Though Swinney came to Clemson as the wide receivers coach in 2003, the Tigers’ uniform to him during those five seasons was just whatever the seniors voted on that week.
“It was whatever it was,” Swinney said.
The uniform combination varied in those days from the traditional orange and white, white and white, all-orange, white and orange, purple and white, all-purple, orange over purple, white and purple and purple over orange.
“I knew once I got started in ’09, I knew I wanted to have some consistency,” Swinney said. “I was so tired of having to talk about our uniform every week. You talk about wasted energy, every single week. Can we wear this? Can we wear…? It’s like can we just worry about what matters.”
What mattered was getting Clemson back to being a championship program once again. Swinney wanted his players to focus on their opponents and focus on the little things that make them better football players, not how they looked when they went on to the field.
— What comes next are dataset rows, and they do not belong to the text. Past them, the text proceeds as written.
Relaxed structures: MgW

One point defect at a time was put into strained MgW: Mg vacancy; W vacancy. The perfect cell has 36 atoms. Its lattice was held, and the atoms relaxed.

MgW (Cmmm), under -1.5% of biaxial strain in the (001) plane, relaxed in PBEsol (VASP):
{"group": "Cmmm", "cell": {"a": 3.294, "b": 4.169, "c": 4.729}, "sites": [["Mg", "2d", 0, 0, 0.5], ["W", "2b", 0, 0.5, 0]]}

A neutral Mg vacancy in MgW (Cmmm), under -1.5% of biaxial strain in the (001) plane, 36-atom cell, relaxed in PBEsol (VASP):
{"group": "Immm", "cell": {"a": 9.458, "b": 9.881, "c": 12.508}, "sites": [["Mg", "2a", 0, 0, 0], ["Mg", "4g", 0, 0.3333, 0], ["Mg", "4h", 0, 0.159, 0.5], ["Mg", "4i", 0, 0, 0.331], ["Mg", "4j", 0, 0.5, 0.1727], ["Mg", "8l", 0, 0.1791, 0.1753], ["Mg", "8l", 0, 0.3565, 0.3606], ["W", "4f", 0.2485, 0.5, 0], ["W", "8m", 0.2415, 0, 0.1705], ["W", "8n", 0.2493, 0.1609, 0], ["W", "16o", 0.2465, 0.1694, 0.335]]}

A neutral W vacancy in MgW (Cmmm), under -1.5% of biaxial strain in the (001) plane, 36-atom cell, relaxed in PBEsol (VASP):
{"group": "Immm", "cell": {"a": 9.458, "b": 9.881, "c": 12.508}, "sites": [["Mg", "4e", 0.2463, 0.5, 0.5], ["Mg", "8m", 0.2404, 0, 0.3215], ["Mg", "8n", 0.2341, 0.3497, 0], ["Mg", "16o", 0.2474, 0.1744, 0.1609], ["W", "2c", 0, 0, 0.5], ["W", "4g", 0, 0.1675, 0], ["W", "4h", 0, 0.3257, 0.5], ["W", "4i", 0, 0, 0.1651], ["W", "4j", 0, 0.5, 0.3382], ["W", "8l", 0, 0.171, 0.3271], ["W", "8l", 0, 0.3437, 0.1673]]}

Relaxed structures: Al3Ga3N4P2

In Al3Ga3N4P2, every P atom was replaced by As or Sb. Each began in the structure of Al3Ga3N4P2, and the atoms and the lattice relaxed within its symmetry.

Al3Ga3N4As2 (Amm2), held on the lattice of Al3Ga3N4P2, relaxed in PBE+D3(BJ) (VASP):
{"group": "Amm2", "cell": {"a": 4.201, "b": 3.403, "c": 23.452}, "sites": [["Al", "2a", 0, 0, 0.2815], ["Al", "2a", 0, 0, 0.5875], ["Al", "2b", 0.5, 0, 0.0609], ["As", "2b", 0.5, 0, 0.638], ["As", "2b", 0.5, 0, 0.9565], ["Ga", "2a", 0, 0, 0.909], ["Ga", "2b", 0.5, 0, 0.3675], ["Ga", "2b", 0.5, 0, 0.7442], ["N", "2a", 0, 0, 0.0559], ["N", "2a", 0, 0, 0.3645], ["N", "2a", 0, 0, 0.749], ["N", "2b", 0.5, 0, 0.2855]]}

Relaxed structures: NbWMn4

One point defect at a time was put into NbWMn4: W-on-Mn antisite; Nb-on-W antisite; N interstitial. The perfect cell has 24 atoms. Its lattice was held, and the atoms relaxed.

NbWMn4 (F-43m), spin-polarized, relaxed in r2SCAN:
{"group": "F-43m", "cell": {"a": 6.814}, "sites": [["Mn", "16e", 0.1248, 0.1248, 0.3752], ["Nb", "4a", 0, 0, 0], ["W", "4d", 0.25, 0.25, 0.75]]}

A neutral W-on-Mn antisite in NbWMn4 (F-43m), 24-atom cell, spin-polarized, relaxed in r2SCAN:
{"group": "R3m", "cell": {"a": 9.636, "c": 11.802}, "sites": [["Mn", "9b", 0.0005, 0.5003, 0.6246], ["Mn", "9b", 0.0848, 0.1696, 0.7937], ["Mn", "9b", 0.1695, 0.0847, 0.456], ["Mn", "18c", 0.084, 0.4168, 0.7917], ["Nb", "3a", 0, 0, 0.0006], ["Nb", "9b", 0.0065, 0.5033, 0.0004], ["W", "3a", 0, 0, 0.2482], ["W", "3a", 0, 0, 0.6248], ["W", "9b", 0.1696, 0.3392, 0.5841]]}

A neutral W-on-Mn antisite in NbWMn4 (F-43m), 24-atom cell, spin-polarized, relaxed in PBEsol:
{"group": "R3m", "cell": {"a": 9.432, "c": 11.552}, "sites": [["Mn", "9b", 0.0002, 0.5001, 0.6247], ["Mn", "9b", 0.0849, 0.1699, 0.7965], ["Mn", "9b", 0.1724, 0.0862, 0.4524], ["Mn", "18c", 0.0005, 0.25, 0.125], ["Nb", "3a", 0, 0, 0.0017], ["Nb", "9b", 0.0043, 0.5022, 0.0004], ["W", "3a", 0, 0, 0.2485], ["W", "3a", 0, 0, 0.6239], ["W", "9b", 0.1688, 0.3377, 0.5846]]}

A neutral Nb-on-W antisite in NbWMn4 (F-43m), 24-atom cell, spin-polarized, relaxed in r2SCAN:
{"group": "P-43m", "cell": {"a": 6.814}, "sites": [["Mn", "4e", 0.1252, 0.1252, 0.1252], ["Mn", "12i", 0.1227, 0.3737, 0.3737], ["Nb", "1b", 0.5, 0.5, 0.5], ["Nb", "4e", 0.2485, 0.2485, 0.7515], ["W", "3d", 0, 0, 0.5]]}

A neutral Nb-on-W antisite in NbWMn4 (F-43m), 24-atom cell, spin-polarized, relaxed in PBEsol:
{"group": "P-43m", "cell": {"a": 6.669}, "sites": [["Mn", "4e", 0.1245, 0.1245, 0.1245], ["Mn", "12i", 0.1224, 0.374, 0.374], ["Nb", "1b", 0.5, 0.5, 0.5], ["Nb", "4e", 0.2488, 0.2488, 0.7512], ["W", "3d", 0, 0, 0.5]]}

A neutral N interstitial in NbWMn4 (F-43m), 24-atom cell, spin-polarized, relaxed in r2SCAN:
25
Lattice="6.8138 0 0 0 6.8138 0 0 0 6.8138" pbc="T T T"
Nb 0.056 0.105 0.056
Mn 2.566 0.849 0.848
Mn 0.844 2.57 0.844
Mn 4.282 6.004 0.834
Mn 5.971 4.262 0.874
W 5.088 1.712 1.711
W 1.659 5.147 1.659
Mn 4.147 4.216 2.314
Mn 2.526 2.507 2.526
Mn 0.848 0.849 2.566
Mn 5.972 5.965 2.552
Nb 6.799 3.383 3.37
Nb 3.443 6.796 3.443
N 4.034 4.727 4.034
Mn 2.314 4.216 4.147
Mn 4.243 2.689 4.243
Mn 5.965 0.92 4.253
Mn 0.834 6.004 4.282
W 1.711 1.712 5.088
W 5.343 5.257 5.343
Mn 4.253 0.92 5.965
Mn 5.975 2.595 5.975
Mn 0.874 4.262 5.971
Mn 2.552 5.965 5.972
Nb 3.37 3.383 6.799

A neutral N interstitial in NbWMn4 (F-43m), 24-atom cell, spin-polarized, relaxed in PBEsol:
25
Lattice="6.6693 0 0 0 6.6693 0 0 0 6.6693" pbc="T T T"
Nb 0.06 0.124 0.06
Mn 2.53 0.857 0.85
Mn 0.835 2.533 0.835
Mn 4.179 5.903 0.814
Mn 5.865 4.177 0.862
W 1.637 5.043 1.637
W 4.97 1.681 1.686
Mn 4.097 4.129 2.22
Mn 0.85 0.857 2.53
Mn 2.464 2.443 2.464
Mn 5.86 5.877 2.465
Nb 6.614 3.347 3.312
Nb 3.384 6.594 3.384
N 3.949 4.511 3.949
Mn 2.22 4.129 4.097
Mn 5.81 0.872 4.175
Mn 4.153 2.602 4.153
Mn 0.814 5.903 4.179
W 1.686 1.681 4.97
W 5.228 5.14 5.228
Mn 4.175 0.872 5.81
Mn 5.835 2.498 5.835
Mn 0.862 4.177 5.865
Mn 2.465 5.877 5.86
Nb 3.312 3.347 6.614
Relaxed structures: PdPbF6

In PdPbF6, every F atom was replaced by Cl or Br. Each began in the structure of PdPbF6, and the atoms and the lattice relaxed within its symmetry.

PdPbCl6 (R-3m), unstable to distortion according to a learned potential, relaxed in r2SCAN:
{"group": "R-3m", "cell": {"a": 10.487, "c": 7.237}, "sites": [["Cl", "18h", 0.1042, 0.2084, 0.6883], ["Pb", "3a", 0, 0, 0], ["Pd", "3b", 0, 0, 0.5]]}

PdPbCl6 (R-3m), unstable to distortion according to a learned potential, relaxed in PBEsol:
{"group": "R-3m", "cell": {"a": 10.508, "c": 7.107}, "sites": [["Cl", "18h", 0.1037, 0.2073, 0.6899], ["Pb", "3a", 0, 0, 0], ["Pd", "3b", 0, 0, 0.5]]}

PdPbBr6 (R-3m), unstable to distortion according to a learned potential, relaxed in r2SCAN:
{"group": "R-3m", "cell": {"a": 11.424, "c": 7.423}, "sites": [["Br", "18h", 0.1033, 0.2065, 0.6931], ["Pb", "3a", 0, 0, 0], ["Pd", "3b", 0, 0, 0.5]]}

PdPbBr6 (R-3m), unstable to distortion according to a learned potential, relaxed in PBEsol:
{"group": "R-3m", "cell": {"a": 11.181, "c": 7.309}, "sites": [["Br", "18h", 0.1051, 0.2102, 0.6938], ["Pb", "3a", 0, 0, 0], ["Pd", "3b", 0, 0, 0.5]]}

“There was no discussion about a uniform from where I came from for 13 years. We did not even talk about it,” Swinney said. “I wanted to kind of just create that consistency and that mindset.”
Swinney sat down with Bourret and Davis and looked at old pictures and came up with the look we all see today.
“Okay, this is who we should be, and that is what we are going to do,” Swinney said.
Swinney reverted back to Clemson’s uniform style from 1977-’82. The orange helmet and the white Tiger Paw with two purple stripes and a white one going down the middle. The jersey was orange with white pants and two thick orange stripes going down the sides of the legs. On the road they decided to wear their white jersey to go with the white pants.
Prior to the 2016 season, Swinney added the paws back to the top of the shoulder pads to complete the traditional look.
“There was an orange britches tradition which was kind of something that was unique to Clemson and I did not want to lose that so we just kind of decided, ‘Alight, we will wear the orange pants when there is some type of championship on the line. If not, we are not wearing them,’” Swinney recalled.
Ironically, Clemson wore the orange pants in Clemson’s first win, which happened to be at Boston College in 2008, who the second-ranked Tigers will be playing Saturday (8 p.m., ABC) with a chance to win the ACC’s Atlantic Division. It will be the first time Clemson has worn the orange pants against BC since that game 10 years ago.
After giving up a 17-0 halftime lead and trailing by one point in the fourth quarter, the Tigers got a 64-yard kickoff return from C.J. Spiller and a short touchdown pass from Cullen Harper to Aaron Kelly to beat the Eagles, 27-21, on that cold November day at Boston College.
“I needed something,” Swinney said, while struggling to find the right words. “That was a championship, trust me. I’m probably not here if it was not for that win ten years ago.
“So, in ’09 we started that consistency and obviously the purple has been a part of our history, too. So, we kind of incorporated that into our military appreciation as a way to embrace that part of our uniform in honor of the military.”
Since then, Clemson has no longer worried about what uniform it is wearing, instead its players can focus on playing football and winning championships again.
“We don’t have any questions and there is no drama or any of that stuff. So, it has been good,” Swinney said.